Looking at the algorithm, I think I see why you are leaking files. The first time you encounter a file copy, you label it "unique":

if (!exists($duplicate_count{$filename})) {
   # assume unique
   $unique{$md5digest} = $path;
   # which implies 0 duplicates
   $duplicate_count{$filename} = 0;
}

The next time, you delete that unique record, without storing the path:

 # delete unique record
delete($unique{$md5digest});

So whatever filepath was at $unique{$md5digest}, you've lost it, and won't be included in unique+other+master.

You'll need something like:

if(my $original_path = delete $unique{$md5digest}) {
    // Where should this one go?
}

Also, as I mentioned in a comment above, IO::File would really clean up this code.

Todd Gardner
A: 

See here for related data on solutions in the abstract nature.

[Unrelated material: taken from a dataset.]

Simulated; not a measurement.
{"formula": "FeMoN2", "space_group": "P6_3/mmc", "property": "magnetic ground state among collinear orders", "method": {"name": "r²SCAN", "program": "dft", "known_error": "On metals of V to Ni other than oxides and halides in our tests, it told rightly whether a magnet has a net moment or is an antiferromagnet in 82 of 96, made strong magnets' net moments 14% too large on average, and gave moments to 13 of 22 that have no magnetic order. Its competing phases and elements may have used any of our builds. Put on one zero, their energies agreed within 0.13 meV per atom in nine of ten, but about one magnetic run in fifty ended in another state."}, "notes": ["The moments are spins alone, and a site's is that within a sphere whose radius is about 0.4 of its atom's shortest bond.", "Plain r²SCAN's moments in the antiferromagnetic metals that we tested were about right where the measured ones are large, but 1 to 2 μB too high where those are about 2 μB or less. Plain r²SCAN also gives moments, small or large, to many metals that have no magnetic order."], "caution": "Some of these results are doubtful; see the notes after them.", "structure": {"cell": {"a": 2.865, "c": 10.928}, "sites": [["Fe", "2a", 0, 0, 0], ["Mo", "2b", 0, 0, 0.25], ["N", "4f", "1/3", "2/3", 0.1303]], "relaxed_in": "r²SCAN", "starting_structure": "a calculated one from the Open Quantum Materials Database"}, "values": {"magnetic_order": "antiferromagnetic", "kind_of_order_is_decided_in_this_method": true, "net_moment_μB_per_formula_unit": 0.0, "site_moments_μB": {"Fe": [3.35, -3.35], "N": [0.14, -0.14]}, "list_of_orders": [{"order": "the ground state's order (spins opposed in none of the Fe–Fe pairs at 2.86 Å, none at 4.96 Å and all at 5.49 Å)", "energy_meV_per_magnetic_atom": -29}, {"order": "spins opposed in none of the Fe–Fe pairs at 2.86 Å, none at 4.96 Å and half at 5.49 Å", "energy_meV_per_magnetic_atom": -17.9}, {"order": "parallel spins", "energy_meV_per_magnetic_atom": 0}, {"order": "spins opposed in 2/3 of the Fe–Fe pairs at 2.86 Å, 1/3 at 4.96 Å and all at 5.49 Å", "energy_meV_per_magnetic_atom": 61}]}, "ground_state": {"method": "r²SCAN", "program": "dft", "energy_above_hull_meV_per_atom": 0}, "notes_on_the_results": {"notes": ["By their coarse meshes of k-points, the list's energies can be several meV off.", "Spins are parallel out to 4.96 Å, and opposed in all of the Fe–Fe pairs at 5.46 Å and in none at 5.73 Å. The spins form alternating (001) layers, 5.5 Å apart.", "This is the lowest state found from nine collinear starts. The list's distances and energies, per Fe, are from rougher runs with fewer k-points, on the structure relaxed from parallel spins. With the two compared states relaxed and with the full k-points, this state lies 28 meV per Fe below parallel spins. The list leaves out further states, from +65 up.", "The Fe ions lie on a symmetry axis and, by a rough count from the net moment, may have their d level partly filled, and no run started from a Jahn–Teller distortion that alternates from ion to ion. So r²SCAN could have missed a gap that needs such a distortion, or an order of the orbitals or charges."]}}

http://stackoverflow.com/questions/405628/what-is-the-best-method-to-remove-duplicate-image-files-from-your-computer

IMPORTANT Note, as much as we'd like to believe 2 files with the same MD5 are the same file, that is not necessarily true. If your data means anything to you, once you've broken it down to a list of candidates that MD5 tells you are the same file, you need to run through every bit of those files linearly to check they are in fact the same.

Put this way, given a hash function ( which MD5 is ) of size 1 bits, there are only 2 possible combination's.

0 1

if your hash function told you 2 files both returned a "1" you would not assume they are the same file.

Given a hash of 2 bits, there are only 4 possible combination's,

 00  01 10 11

2 Files returning the same value you would not assume to be the same file.

Given a hash of 3 bits, there are only 8 possible combinations

 000 001 010 011 
 100 101 110 111

2 files returning the same value you would not assume to be the same file.

This pattern goes on in ever increasing amounts, to a point that people for some bizarre reason start putting "chance" into the equation. Even at 128 bits ( MD5 ), 2 files sharing the same hash does not mean they are in fact the same file. the only way to know is by comparing every bit.

There is a minor optimization that occurs if you read them start to end, because you can stop reading as soon as you find a differing bit, but to confirm identical, you need to read every bit.

Kent Fredric